In some ways this whole hiring process is irrational. At its worst, it reminds me of what I hated about high school: It's the cool kids reproducing their privileged social status. It's not that I don't recognize that Ivy Leaguers are nearly always very good; it's just that many of us from other institutions are very good as well.
The job market isn't easy on anybody, but the dearth of tenure-track positions means hiring committees rely even more heavily these days on status credentialing. With so few positions available, hiring committees are under great pressure not to make a bad hire; after all, the dean might very well give the next space to a different department if the process doesn't go well. And search committees can imagine themselves explaining, "Hey, he was from Harvard -- who knew it wouldn't work out?" But they cringe at trying to rationalize to administrators why they would take someone from AMU in the first place.
There are lots of great people coming out of good AMU's every year.

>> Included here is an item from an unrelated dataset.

When an O atom (bonded to 1 In and 2 Ga; 2.93 Å from the defect) at an O vacancy holding one H (charge -1; as H on metal; the missing O was bonded to 2 In and 1 Zn; nearest metals In at 2.1 Å, In at 2.1 Å, Zn at 2.2 Å, Zn at 2.7 Å and Zn at 3.6 Å) in low-density amorphous InGaZnO4 (4.75 g/cm³) is calculated with HSE06 on r2SCAN geometries (remark: such values missed their lab check; a learned potential made the glass; metals trap two of the electrons, and in HSE06 such forms are almost never as stable as charge +1), the ¹⁷O quadrupole coupling C_Q (eQV_zz/h) is 5.24 MHz.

DFT results

With a mean-field microkinetic model on rev-vdW-DF2 (worse than guessing on published processes), we obtain for the TiF4/purge/Si3H8/purge sequence for thermal TiSi2 ALD on C54-TiSi2(111) with Si termination (doses: 10 Pa for 2 s then 100 Pa for 10 s, with 5 s purges) (remark: this model missed its lab check; some by-products' volatility is assumed; saturation is unsure, as dense layers rebuild the surface; self-limited growth) a net Si loading per cycle at T = 300 °C of 1.0 atoms/nm² and a net Ti loading per cycle at T = 300 °C of 0.52 atoms/nm².

With a mean-field microkinetic model on rev-vdW-DF2 (worse than guessing on published processes), we obtain for thermal AB-cycle ALD of TaSi2 (A = Ta(CH3O)5, B = SiH3CH3) on Si-terminated TaSi2(10-12) (doses: 10 Pa for 2 s then 100 Pa for 10 s, with 5 s purges) (remark: this model missed its lab check; growth from the precursor alone may be false; the model has no sink for the precursor's carbon, so any that stays limits growth; saturation is unsure, as dense layers rebuild the surface; no growth of TaSi2, with solid TaC favoured; that may be false, as this functional puts deposition too far uphill) a net Si loading per cycle at T = 100 °C of 0.00 atoms/nm² and a net Ta loading per cycle at T = 100 °C of 0.00 atoms/nm².

With a mean-field microkinetic model on RPBE//rev-vdW-DF2 (worse than guessing on published processes), we obtain for thermal ALD, film: WSi2, starting surface: tetragonal WSi2(112), Si-terminated, pulse sequence: W(CH3)6, SiH2I2 (doses: 10 Pa for 2 s then 100 Pa for 10 s, with 5 s purges) (remark: this model missed its lab check; growth from the precursor alone may be false; the model has no sink for the precursor's carbon, so any that stays limits growth; some by-products' volatility is assumed; saturation is unsure, as dense layers rebuild the surface; no growth of WSi2; that may be false, as this functional puts deposition too far uphill) a net Si loading per cycle at T = 100 °C of 0.00 atoms/nm², a net W loading per cycle at T = 100 °C of 0.00 atoms/nm², a net Si loading per cycle at T = 200 °C of 0.00 atoms/nm², a net W loading per cycle at T = 200 °C of 0.00 atoms/nm², a net Si loading per cycle at T = 300 °C of 0.00 atoms/nm² and a net W loading per cycle at T = 300 °C of 0.00 atoms/nm².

If only various committees would get their heads out of the clouds, bother to read and weigh the entire vita on its own merits, and realize as much.
7 comments:
Dcat, are you on the job market?
Blake --
I have a job with which I am happy right now. Which may not answer your question fully, but which is AN answer!
dcat
Too painful to read...
Steve --
Painful, but something I hope universities start reflecting about more seriously. It's an intellectually and morally vacant, not to mention lazy and sloppy, way to stock a profession.
dcat
True dat. And I guess we showed that damned parking meter for being in our way too.
dcat
It sounds like maybe you should have spent more time in the library, rather than fighting parking meters.
It was a split decision against the parking meter! (Whereas in our mano a mano confrontations the library usually won.)